Farid-ad-Din Muhammad Attar (1145-1220) is one of the three pillars of Persian Sufi literature. Sana’i Ghaznavi, who for the first time, exerted love poetry to beings beyond human material affections, and Jalal ad-Din Muhammad Balkhi, Mowlawi (Rumi) are considered to be the other two. Professor Shafiei Kadkani places Hafez, the other mystical Persian poet in a category of his own. He believes Persian Sufi poetry began with Sana’i, perfected with Attar and reached its peak with Mowlawi.
The Western reader is familiar with poetry and Sufism of Rumi. Before Sana’i, the Sufis used all poetry of ordinary love and ecstasy to express their mystical devotion to the ultimate “Beloved.”
Sana’i is the first poet who brings a worldview of mysticism to Persian poetry.
Attar (the literal meaning: herbalist and perfume maker), is the first Sufi poet/ writer who dedicated all his works to Sufism. He never served any court or a king – “ Not a morsel have I tasted from a tyrant’s table…” In all his poetry hardly a single line has a meaning and reference beyond a gnostic view of being.
Attar was eventually killed during the Mongols invasion. Attar did not reach much fame as a poet during his lifetime. Nearly three hundred years after his death, in the fifteenth century, he was recognized as a Sufi poet. Some works are attributed to Attar, of which Tadhkirat al-Awliya (Memorials of the Saints), Ilahi-Nameh, Mukhtar-Nameh, Diwan, and Conference of the Birds (Manteq-ut-Tayr) have been verified.
Attar’s connection to Sufism is not entirely clear (1). No Mentor, Guide, or Sheikh, as it was the tradition of mystical learnings is known to have been Attar’s instructor. “Rumi believes that Attar had, in fact, no teacher and was instructed in the Way by the spirit of Mansur Hallaj, the Sufi martyr who had been executed in Baghdad in 992.
Conference of the Birds, which is just under five thousand lines in original Persian (about the length of Dante’s Inferno) is built around the main core of Sufism: soul’s quest to unify with God.

################

- _What you are asked to do_
Use the source text on Attar to answer these questions.
(a) What is the literal meaning of the name Attar?
(b) In which century was Attar recognized as a Sufi poet?
(c) Around what main core of Sufism is Conference of the Birds built?

################

HSE06 hybrid DFT gives Tl3GaF6 (Fm-3m) a calculated band gap of 4.24 eV.
GW (G0W0@r²SCAN) gives KAlTe2 (I-42d) a calculated band gap of 3.59 eV.
HSE06+D3 predicts that BiInTeSe$_2$ (P6$_3$mc, No. 186) has a calculated band gap of 0.66 eV.
HSE06 hybrid DFT predicts that NaReP$_2$ (P6$_3$/mmc, No. 194) has a calculated band gap of 1.48 eV.
HSE06 hybrid DFT gives Hg3GeF6 (C2/m) a calculated band gap of 2.65 eV.
HSE06 hybrid DFT gives RbGeI3 (R3c) a calculated band gap of 1.82 eV.
HSE06 hybrid DFT predicts that BaAg$_2$O$_2$ (P$\bar{3}$m1, No. 164) has a calculated band gap of 0.52 eV.
r²SCAN+rVV10 gives magnesium wolframate (C2/m, No. 12) a calculated band gap of 4.75 eV. Experiment gives MgWO4 (wolframite, monoclinic, P2/c) a band gap of 4.06 eV.
HSE06 hybrid DFT gives Tl$_4$TiS$_4$ (P2$_1$/c, No. 14) a calculated band gap of 2.96 eV.
HSE06 hybrid DFT predicts that Rb$_2$AgBiBr$_6$ (Fm$\bar{3}$m, No. 225) has a calculated band gap of 2.05 eV.
HSE06 hybrid DFT predicts that RaZrO$_3$ (Pm$\bar{3}$m, No. 221) has a calculated band gap of 4.71 eV.
r²SCAN+rVV10 predicts that KMgSiP$_2$ (C2/m, No. 12) has a calculated band gap of 0.98 eV.
HSE06 hybrid DFT gives Ca$_2$MgTeO$_6$ (R$\bar{3}$, No. 148) a calculated band gap of 5.14 eV.
HSE06 hybrid DFT gives Mg2RuH6 (C2/m) a calculated band gap of 4.57 eV.
HSE06 hybrid DFT gives CsTlCO$_3$ (P3m1, No. 156) a calculated band gap of 2.69 eV.
HSE06 hybrid DFT predicts that Cs$_3$TlCl$_4$ (R3m, No. 160) has a calculated band gap of 4.77 eV.
r2SCAN meta-GGA predicts that Li$_3$IrSi (R3m, No. 160) has a calculated band gap of 0.00 eV.
HSE06 hybrid DFT gives germanium oxide (I$\bar{4}$m2, No. 119) a calculated band gap of 5.75 eV. Experiment gives GeO2 (amorphous) an optical gap of 5.6 eV (absorption edge, fused glass).
r2SCAN meta-GGA gives Sr2Re3O12I (P-1) (no spin) a calculated band gap of 2.63 eV.
HSE06 hybrid DFT gives Li$_2$AlTeI$_3$ (Cm, No. 8) a calculated band gap of 3.34 eV.
r2SCAN meta-GGA predicts that ScRh$_2$Sn (Fm$\bar{3}$m, No. 225) has a calculated band gap of 0.00 eV.
HSE06 hybrid DFT gives Sr$_2$CdSb$_2$ (Cmc2$_1$, No. 36) a calculated band gap of 1.25 eV.
r2SCAN meta-GGA gives LiN3 (P6/mmm) a calculated band gap of 0.00 eV.
r²SCAN+rVV10 predicts that CsIF (I4/mmm, No. 139) has a calculated band gap of 2.05 eV.
PBE0 predicts that lithium metagermanate (Cmc2$_1$, No. 36) has a calculated band gap of 6.45 eV. Measurements on it find an optical gap of 6.0 eV.
HSE06 hybrid DFT predicts that Ca7F12 (P-1) has a calculated band gap of 0.82 eV.
HSE06 hybrid DFT gives HgGaF4 (P-1) a calculated band gap of 4.32 eV.
HSE06 hybrid DFT gives ZnWO4 (P2/c) a calculated band gap of 4.41 eV.
HSE06 hybrid DFT predicts that LiCuF4 (I4/mcm) has a calculated band gap of 3.71 eV.
r2SCAN meta-GGA gives Zr$_5$Sn$_3$Si (P6$_3$/mcm, No. 193) a calculated band gap of 0.00 eV.
DD-RSH-CAM with spin-orbit coupling predicts that sodium iodide (P6$_3$/mmc, No. 194) has a calculated band gap of 5.80 eV. As measured, NaI (Fm-3m) has a band gap of 5.9 eV (300 K, Tl-activated scintillator).
HSE06 hybrid DFT predicts that TaNS (Pmmn, No. 59) has a calculated band gap of 1.63 eV.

################

- _Written solution_
(a) The literal meaning is herbalist and perfume maker.
(b) He was recognized as a Sufi poet in the fifteenth century.
(c) It is built around the soul's quest to unify with God.